Bug 219235

Summary: serializer issue with incomplete class
Product: Red Hat Enterprise Linux 4 Reporter: William Lovaton <williama_lovaton>
Component: phpAssignee: Joe Orton <jorton>
Status: CLOSED ERRATA QA Contact: David Lawrence <dkl>
Severity: medium Docs Contact:
Priority: medium    
Version: 4.4CC: walovaton
Target Milestone: ---   
Target Release: ---   
Hardware: i686   
OS: Linux   
Whiteboard:
Fixed In Version: Doc Type: Bug Fix
Doc Text:
Story Points: ---
Clone Of: Environment:
Last Closed: 2009-05-18 20:32:37 UTC Type: ---
Regression: --- Mount Type: ---
Documentation: --- CRM:
Verified Versions: Category: ---
oVirt Team: --- RHEL 7.3 requirements from Atomic Host:
Cloudforms Team: --- Target Upstream Version:
Embargoed:
Attachments:
Description Flags
core dump of a new crash none

Description William Lovaton 2006-12-12 00:25:57 UTC
Description of problem:
Monitoring apache error log with "tail -f" shows the following httpd crashes:
[notice] child pid XXXXX exit signal Segmentation fault (11)

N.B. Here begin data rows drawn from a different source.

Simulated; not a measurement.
{"formula": "Pd2AgAu5", "space_group": "Pbam", "property": "band gap", "method": {"name": "HSE06, without phonons or spin–orbit coupling", "program": "dft", "known_error": "In our tests HSE06 closed several narrow gaps, of up to 0.3 eV, and an optical one of 0.75 eV. A zero can also be false where the real crystal has a lower symmetry."}, "values": {"band_gap_eV": 0.0, "band_gap_with_spin_orbit_eV": null}, "structure": {"cell": {"a": 5.752, "b": 11.528, "c": 4.05}, "sites": [["Pd", "4g", 0.2489, 0.3748, 0], ["Ag", "2b", 0, 0, 0.5], ["Au", "2d", 0, 0.5, 0.5], ["Au", "4g", 0.2498, 0.1243, 0], ["Au", "4h", -0.0003, 0.751, 0.5]], "relaxed_in": "r²SCAN", "starting_structure": "a calculated one from the Alexandria database"}, "ground_state": {"method": "r²SCAN", "program": "dft", "energy_above_hull_meV_per_atom": 3, "band_gap_eV": 0.0, "band_gap_with_spin_orbit_eV": 0.0, "magnetic_order": "none"}, "notes_on_the_results": {"notes": ["HSE06 with spin–orbit coupling wasn't run, since so plain a metal would have no gap with it either."]}, "run_times": {"this_property": ["HSE06 single point with band energies (16 atoms, 64 k-points, bands at 8 k-points): 41 s on 16 vCPUs (AMD EPYC)."]}}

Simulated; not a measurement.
{"formula": "Ba4Ga4SnSe12", "space_group": "P-42_1c", "property": "the band gap as a Kohn–Sham gap plus an explicit derivative discontinuity", "method": {"name": "the GLLB-SC potential, starting from the crystal as relaxed in r²SCAN+rVV10", "program": "GPAW 26.7.0", "run_in": "GLLB-SC", "in_general": "Kuisma and colleagues' potential (2010) models exact exchange, and jumps when an electron is added. It runs self-consistently on the ground state's structure, in any antiferromagnetic order, without spin–orbit coupling. Against measured gaps (Tran and Blaha's list, 2017), at measured cells, ours err by 0.35 eV without bias for 29 common s–p semiconductors. They average 0.8 eV too high for 19 wide-gap insulators, and 0.9 too low for four copper(I) compounds. GPAW gives the levels and the discontinuity, and our own scripts find the band edges. Any check in JDFTx uses pseudopotentials from an atomic solver of our own, since it can't read GPAW's files."}, "values": {"band_gap_in_GLLB-SC_in_eV": 2.77, "excess_of_the_least_direct_gap_over_the_band_gap_in_GLLB-SC_in_eV": 0}, "structure": {"cell": {"a": 13.663, "c": 6.487}, "sites": [["Ba", "8e", 0.0207, 0.3062, 0.4534], ["Ga", "8e", 0.1431, 0.7556, 0.9477], ["Sn", "2a", 0, 0, 0], ["Se", "8e", 0.0138, 0.6417, 0.9559], ["Se", "8e", 0.0919, 0.8947, 0.7422], ["Se", "8e", 0.1961, 0.794, 0.2924]], "relaxed_in": "r²SCAN+rVV10", "starting_structure": "a measured one from the Crystallography Open Database"}, "notes_on_the_results": {"notes": ["Band gap in GLLB-SC, by GPAW, on the structure that r²SCAN+rVV10 gave: 2.77 eV, direct, at Γ.", "The Kohn–Sham levels lie 1.99 eV apart, and the derivative discontinuity raises the empty ones by 0.78 eV.", "Band gap in r²SCAN+rVV10 itself, by our DFT code in the ground state: 1.93 eV, direct, at Γ."]}, "run_times": {"this_calculation": ["GPAW, GLLB-SC ground state and band-edge search (42 atoms, 8 k-points): 86 min on 16 vCPUs (Intel Xeon)."]}}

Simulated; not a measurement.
{"formula": "K5PdO2I", "space_group": "P4/mmm", "property": "electric field gradients and quadrupole couplings", "method": {"name": "r²SCAN+rVV10", "program": "dft", "known_error": "In our tests on 74 crystals, 83 quadrupole couplings of various elements lay typically 10% from the measured ones, and within 25% four times in five, though small ones can be far off."}, "notes": ["The gradients are for atoms at rest. Vzz is the tensor's principal value of largest size. A coupling is the size of eQVzz/h, for the isotope's tabulated quadrupole moment Q (Stone, IAEA, INDC(NDS)-0833, 2021). A site's number counts its element's sites in the structure's order.", "Spin–orbit coupling is left out, which can move the gradients at and beside I. In our tests it moved some heavy elements' by next to nothing, and Bi's in Bi₂Se₃ by over half."], "caution": "The crystal's structure or ground state is in some doubt; see the notes after the results.", "structure": {"cell": {"a": 5.258, "c": 9.185}, "sites": [["K", "1a", 0, 0, 0], ["K", "4i", 0, 0.5, 0.2921], ["Pd", "1b", 0, 0, 0.5], ["O", "2g", 0, 0, 0.2752], ["I", "1c", 0.5, 0.5, 0]], "relaxed_in": "r²SCAN+rVV10", "starting_structure": "a calculated one from the Alexandria database"}, "values": {"sites": {"K1": {"Vzz_1e21_V_per_m2": -8.24, "asymmetry": 0.0, "isotope": "39K", "quadrupole_coupling_size_MHz": 12.0, "highest_NQR_line_MHz": 6.01}, "K2": {"Vzz_1e21_V_per_m2": -8.36, "asymmetry": 0.31, "isotope": "39K", "quadrupole_coupling_size_MHz": 12.2, "highest_NQR_line_MHz": 6.19}, "Pd": {"Vzz_1e21_V_per_m2": null}, "O": {"Vzz_1e21_V_per_m2": 6.75, "asymmetry": 0.0, "isotope": "17O", "quadrupole_coupling_size_MHz": 4.18, "highest_NQR_line_MHz": 1.25}, "I": {"Vzz_1e21_V_per_m2": 1.31, "asymmetry": 0.0, "Vzz_axis": "along c", "isotope": "127I", "quadrupole_coupling_size_MHz": 21.8, "highest_NQR_line_MHz": 6.53}}}, "ground_state": {"method": "r²SCAN+rVV10", "program": "dft", "energy_above_hull_meV_per_atom": 47, "magnetic_order": "none"}, "notes_on_the_results": {"notes": ["In 10²¹ V/m², Vzz comes out as −16.4 (asymmetry 0.00) at Pd. That isn't given as a value, since it's what is left of large parts that cancel, on which our codes have disagreed.", "By Löwdin's projections, I's p orbital along the axis of Vzz holds 1.89 electrons, and the two across it 1.89 each on average. These counts move charge from anions to cations, so they compare only between sites with like neighbours, and to about 0.03 electron. In our tests an imbalance of under 0.2 electron followed the gradient poorly.", "The remaining notes are on the crystal's structure and ground state.", "In our tests on compounds of Rh, Ir, Pd, Pt or Au with oxygen or a halogen, so narrow a gap in r²SCAN+rVV10 was typically 45 to 65% narrower than HSE06's, which may itself be too wide."]}, "run_times": {"this_property": ["r²SCAN+rVV10 single point with electric field gradients (9 atoms, 150 k-points): 25 s on 4 vCPUs (Intel Xeon).", "r²SCAN+rVV10 single point (9 atoms, 150 k-points): 28 s on 4 vCPUs (Intel Xeon).", "Together these used 3.5 vCPU-minutes."]}}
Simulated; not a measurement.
{"formula": "CaCu9Al4", "space_group": "I4/mcm", "property": "electric field gradients and quadrupole couplings", "method": {"name": "r²SCAN", "program": "dft", "known_error": "In our tests on 74 crystals, 83 quadrupole couplings of various elements lay typically 10% from the measured ones, and within 25% four times in five, though small ones can be far off."}, "notes": ["The gradients are for atoms at rest. Vzz is the tensor's principal value of largest size. A coupling is the size of eQVzz/h, for the isotope's tabulated quadrupole moment Q (Stone, IAEA, INDC(NDS)-0833, 2021). A site's number counts its element's sites in the structure's order."], "caution": "Some of these results are doubtful; see the notes after them.", "values": {"sites": {"Ca": {"Vzz_1e21_V_per_m2": -0.14, "asymmetry": 0.0, "isotope": "43Ca", "quadrupole_coupling_size_MHz": 0.139, "highest_NQR_line_MHz": 0.03}, "Cu1": {"Vzz_1e21_V_per_m2": 2.35, "asymmetry": 0.57, "Vzz_axis": "at right angles to c", "isotope": "63Cu", "quadrupole_coupling_size_MHz": 12.5, "highest_NQR_line_MHz": 6.59}, "Cu2": {"Vzz_1e21_V_per_m2": -1.4, "asymmetry": 0.62, "Vzz_axis": "at right angles to c (towards a neighbouring Cu)", "isotope": "63Cu", "quadrupole_coupling_size_MHz": 7.43, "highest_NQR_line_MHz": 3.95}, "Cu3": {"Vzz_1e21_V_per_m2": -2.04, "asymmetry": 0.2, "Vzz_axis": "at 44° to its shortest bond (to Al)", "isotope": "63Cu", "quadrupole_coupling_size_MHz": 10.9, "highest_NQR_line_MHz": 5.46}, "Al": {"Vzz_1e21_V_per_m2": -1.51, "asymmetry": 0.16, "isotope": "27Al", "quadrupole_coupling_size_MHz": 5.37, "highest_NQR_line_MHz": 1.6}}}, "structure": {"cell": {"a": 8.239, "c": 11.641}, "sites": [["Ca", "4a", 0, 0, 0.25], ["Cu", "4d", 0, 0.5, 0], ["Cu", "16k", 0.06, 0.2038, 0], ["Cu", "16l", 0.1143, 0.6143, 0.3219], ["Al", "16l", 0.1819, 0.6819, 0.121]], "relaxed_in": "r²SCAN", "starting_structure": "a calculated one from the Alexandria database"}, "ground_state": {"method": "r²SCAN", "program": "dft", "energy_above_hull_meV_per_atom": 1, "magnetic_order": "none"}, "notes_on_the_results": {"notes": ["By Löwdin's projections, Cu1's d orbitals hold 9.76 electrons, and dxy + dx²−y² − (dxz + dyz)/2 − dz² is +0.02, with z along the axis of Vzz; Cu2's d orbitals hold 9.74 electrons, and dxy + dx²−y² − (dxz + dyz)/2 − dz² is −0.03, with z along the axis of Vzz; Cu3's d orbitals hold 9.74 electrons, and dxy + dx²−y² − (dxz + dyz)/2 − dz² is +0.01, with z along the axis of Vzz. These counts move charge from anions to cations, so they compare only between sites with like neighbours, and to about 0.03 electron. A positive imbalance makes Vzz more positive, but uneven p orbitals, which aren't counted, often outweigh it.", "At Ca and Al, a coarser mesh of k-points may change the gradient by up to a quarter, or by 0.04 × 10²¹ V/m² where it is small."]}, "run_times": {"this_property": ["r²SCAN single point with electric field gradients (28 atoms, 7×7×7 k-mesh): 37 s on 16 vCPUs (Intel Xeon).", "r²SCAN single point with electric field gradients (28 atoms, 5×5×5 k-mesh): 57 s on 4 vCPUs (Intel Xeon).", "r²SCAN single point (28 atoms, 6×6×6 k-mesh): 47 s on 16 vCPUs (Intel Xeon).", "Together these used 26 vCPU-minutes."]}}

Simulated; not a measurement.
{"formula": "Hf6AuSb2", "space_group": "P-62m", "property": "plasma frequency and Fermi velocity", "method": {"name": "r²SCAN", "program": "The DFT code and BoltzTraP2 26.3.1", "known_error": "In our tests on 28 metals, its plasma frequencies missed the measured ones by 13% in the median and were mostly too high, most of all in the magnets Fe and FeSn, at 1.7 and 2.6 times the measured."}, "notes": ["BoltzTraP2 interpolated the bands from 120 irreducible k-points. The sums over the Fermi surface are at 300 K, without spin–orbit coupling. The plasma frequency is Drude's, unscreened. All electrons are taken to have one mean free path λ, which isn't calculated. Correlations that make electrons heavier are left out."], "structure": {"cell": {"a": 7.72, "c": 3.736}, "sites": [["Hf", "3f", 0.4042, 0, 0], ["Hf", "3g", 0.7459, 0, 0.5], ["Au", "1a", 0, 0, 0], ["Sb", "2d", "1/3", "2/3", 0.5]], "relaxed_in": "r²SCAN", "starting_structure": "a calculated one from the Alexandria database"}, "values": {"plasma_frequency_eV": 3.19, "rms_fermi_velocity_1e5_m_per_s": 3.86, "resistivity_times_mean_free_path_1e-16_ohm_m2": 19.2, "lowest_plasma_frequency_eV": 1.54, "highest_plasma_frequency_eV": 5.07, "resistivity_times_mean_free_path_along_best_axis_1e-16_ohm_m2": 7.73, "resistivity_times_mean_free_path_along_worst_axis_1e-16_ohm_m2": 75.7}, "ground_state": {"method": "r²SCAN", "program": "dft", "energy_above_hull_meV_per_atom": 0, "magnetic_order": "none"}, "notes_on_the_results": {"notes": ["The plasma frequency is 1.54 eV in the ab plane and 5.07 along c, with a root mean square of 3.19. On their own k-mesh, these sums have 0.56 states per eV and atom at the Fermi level.", "The resistivity times λ is 75.7 × 10⁻¹⁶ Ω m² in the ab plane and 7.73 along c, with a harmonic mean of 19.2."]}, "run_times": {"this_property": ["r²SCAN single point with band energies (9 atoms, 275 k-points, bands at 49 k-points): 29 s on 4 vCPUs (AMD EPYC).", "r²SCAN single point with band energies, 2 runs (9 atoms, 275 k-points): 17 s (bands at 120 k-points) and 37 s (bands at 320 k-points) on 16 vCPUs (AMD EPYC).", "BoltzTraP2, band interpolation and Boltzmann transport, 2 runs (9 atoms): 3 s (6 bands, 49 irreducible k-points) and 3 s (7 bands, 120 irreducible k-points) on 4 vCPUs (AMD EPYC).", "Together these used 17 vCPU-minutes."]}}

After setting CoreDumpDirectory apache directive on my production web server I
tried debugging the resulting core dumps and this is what I got:
(gdb) bt full
#0  0x00469a25 in memcpy () from /lib/tls/libc.so.6
No symbol table info available.
#1  0x010935bf in zif_var_export () from /etc/httpd/modules/libphp4.so
No symbol table info available.
#2  0x01095ac9 in php_var_serialize () from /etc/httpd/modules/libphp4.so
No symbol table info available.
#3  0x01039838 in ps_srlzr_encode_php () from /etc/httpd/modules/libphp4.so
No symbol table info available.
#4  0x09fa3cb0 in ?? ()
No symbol table info available.
#5  0xbff665e0 in ?? ()
No symbol table info available.
#6  0xbff665d8 in ?? ()
No symbol table info available.
#7  0x00000000 in ?? ()
No symbol table info available.

After looking around on the Internet I found the following php bug report which
Joe Orton helped to fix (may be not related but somewhat close):
http://bugs.php.net/bug.php?id=34435&edit=2

My production web server is a clean install without updates of Red Hat
Enterprise Linux 4 Update 4 with default apache and php packages. Oracle client
support 9.2.0.4 correctly installed, Zend Optimizer, TurckMM-Cache 2.4.6 for
PHP, fdf support and obviously oci8 support.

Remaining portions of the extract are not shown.